Task to complete: Copy the lines exactly as they appear, starting with the first line of the records and ending with the line that contains "At the r2SCAN+SOC".

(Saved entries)
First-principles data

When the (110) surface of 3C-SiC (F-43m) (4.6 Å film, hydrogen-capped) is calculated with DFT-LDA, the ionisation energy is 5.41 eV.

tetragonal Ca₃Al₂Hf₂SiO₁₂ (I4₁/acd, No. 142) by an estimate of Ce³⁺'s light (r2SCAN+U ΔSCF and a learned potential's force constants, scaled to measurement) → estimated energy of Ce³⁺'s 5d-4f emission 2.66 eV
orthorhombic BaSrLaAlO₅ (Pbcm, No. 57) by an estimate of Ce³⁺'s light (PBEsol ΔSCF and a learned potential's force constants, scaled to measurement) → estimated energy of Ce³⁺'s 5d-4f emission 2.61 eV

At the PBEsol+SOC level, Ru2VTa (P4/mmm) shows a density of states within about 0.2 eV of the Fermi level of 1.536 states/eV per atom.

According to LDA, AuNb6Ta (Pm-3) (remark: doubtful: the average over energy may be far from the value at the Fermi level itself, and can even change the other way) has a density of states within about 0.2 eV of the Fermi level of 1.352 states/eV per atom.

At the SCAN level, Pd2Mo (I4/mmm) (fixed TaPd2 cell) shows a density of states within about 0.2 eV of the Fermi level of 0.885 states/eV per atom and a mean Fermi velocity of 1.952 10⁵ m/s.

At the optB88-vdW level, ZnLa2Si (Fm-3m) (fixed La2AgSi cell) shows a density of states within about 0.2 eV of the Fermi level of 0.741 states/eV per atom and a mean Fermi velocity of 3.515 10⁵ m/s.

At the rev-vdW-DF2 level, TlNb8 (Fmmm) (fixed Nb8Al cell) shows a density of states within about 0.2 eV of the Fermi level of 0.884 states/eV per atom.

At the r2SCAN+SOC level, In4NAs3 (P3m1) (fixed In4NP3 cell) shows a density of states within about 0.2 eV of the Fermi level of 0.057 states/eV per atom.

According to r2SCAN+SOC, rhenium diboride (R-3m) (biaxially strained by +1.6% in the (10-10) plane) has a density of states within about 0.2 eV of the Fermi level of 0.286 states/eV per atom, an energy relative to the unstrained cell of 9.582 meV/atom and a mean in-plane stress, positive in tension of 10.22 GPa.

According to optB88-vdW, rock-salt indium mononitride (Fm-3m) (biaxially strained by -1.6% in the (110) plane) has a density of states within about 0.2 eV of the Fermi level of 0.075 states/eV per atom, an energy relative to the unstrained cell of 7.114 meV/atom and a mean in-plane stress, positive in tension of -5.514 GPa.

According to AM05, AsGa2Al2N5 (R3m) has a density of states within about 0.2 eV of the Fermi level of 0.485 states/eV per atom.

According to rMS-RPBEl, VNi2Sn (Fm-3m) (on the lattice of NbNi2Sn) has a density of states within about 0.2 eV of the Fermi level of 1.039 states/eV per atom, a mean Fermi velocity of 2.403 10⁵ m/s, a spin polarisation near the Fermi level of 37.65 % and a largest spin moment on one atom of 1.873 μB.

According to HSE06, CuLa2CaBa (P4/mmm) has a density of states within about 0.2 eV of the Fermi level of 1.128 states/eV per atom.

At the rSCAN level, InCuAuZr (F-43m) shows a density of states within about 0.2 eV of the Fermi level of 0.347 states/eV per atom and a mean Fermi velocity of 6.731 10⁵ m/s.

Answer section:
First-principles data

When the (110) surface of 3C-SiC (F-43m) (4.6 Å film, hydrogen-capped) is calculated with DFT-LDA, the ionisation energy is 5.41 eV.

tetragonal Ca₃Al₂Hf₂SiO₁₂ (I4₁/acd, No. 142) by an estimate of Ce³⁺'s light (r2SCAN+U ΔSCF and a learned potential's force constants, scaled to measurement) → estimated energy of Ce³⁺'s 5d-4f emission 2.66 eV
orthorhombic BaSrLaAlO₅ (Pbcm, No. 57) by an estimate of Ce³⁺'s light (PBEsol ΔSCF and a learned potential's force constants, scaled to measurement) → estimated energy of Ce³⁺'s 5d-4f emission 2.61 eV

At the PBEsol+SOC level, Ru2VTa (P4/mmm) shows a density of states within about 0.2 eV of the Fermi level of 1.536 states/eV per atom.

According to LDA, AuNb6Ta (Pm-3) (remark: doubtful: the average over energy may be far from the value at the Fermi level itself, and can even change the other way) has a density of states within about 0.2 eV of the Fermi level of 1.352 states/eV per atom.

At the SCAN level, Pd2Mo (I4/mmm) (fixed TaPd2 cell) shows a density of states within about 0.2 eV of the Fermi level of 0.885 states/eV per atom and a mean Fermi velocity of 1.952 10⁵ m/s.

At the optB88-vdW level, ZnLa2Si (Fm-3m) (fixed La2AgSi cell) shows a density of states within about 0.2 eV of the Fermi level of 0.741 states/eV per atom and a mean Fermi velocity of 3.515 10⁵ m/s.

At the rev-vdW-DF2 level, TlNb8 (Fmmm) (fixed Nb8Al cell) shows a density of states within about 0.2 eV of the Fermi level of 0.884 states/eV per atom.

At the r2SCAN+SOC level, In4NAs3 (P3m1) (fixed In4NP3 cell) shows a density of states within about 0.2 eV of the Fermi level of 0.057 states/eV per atom.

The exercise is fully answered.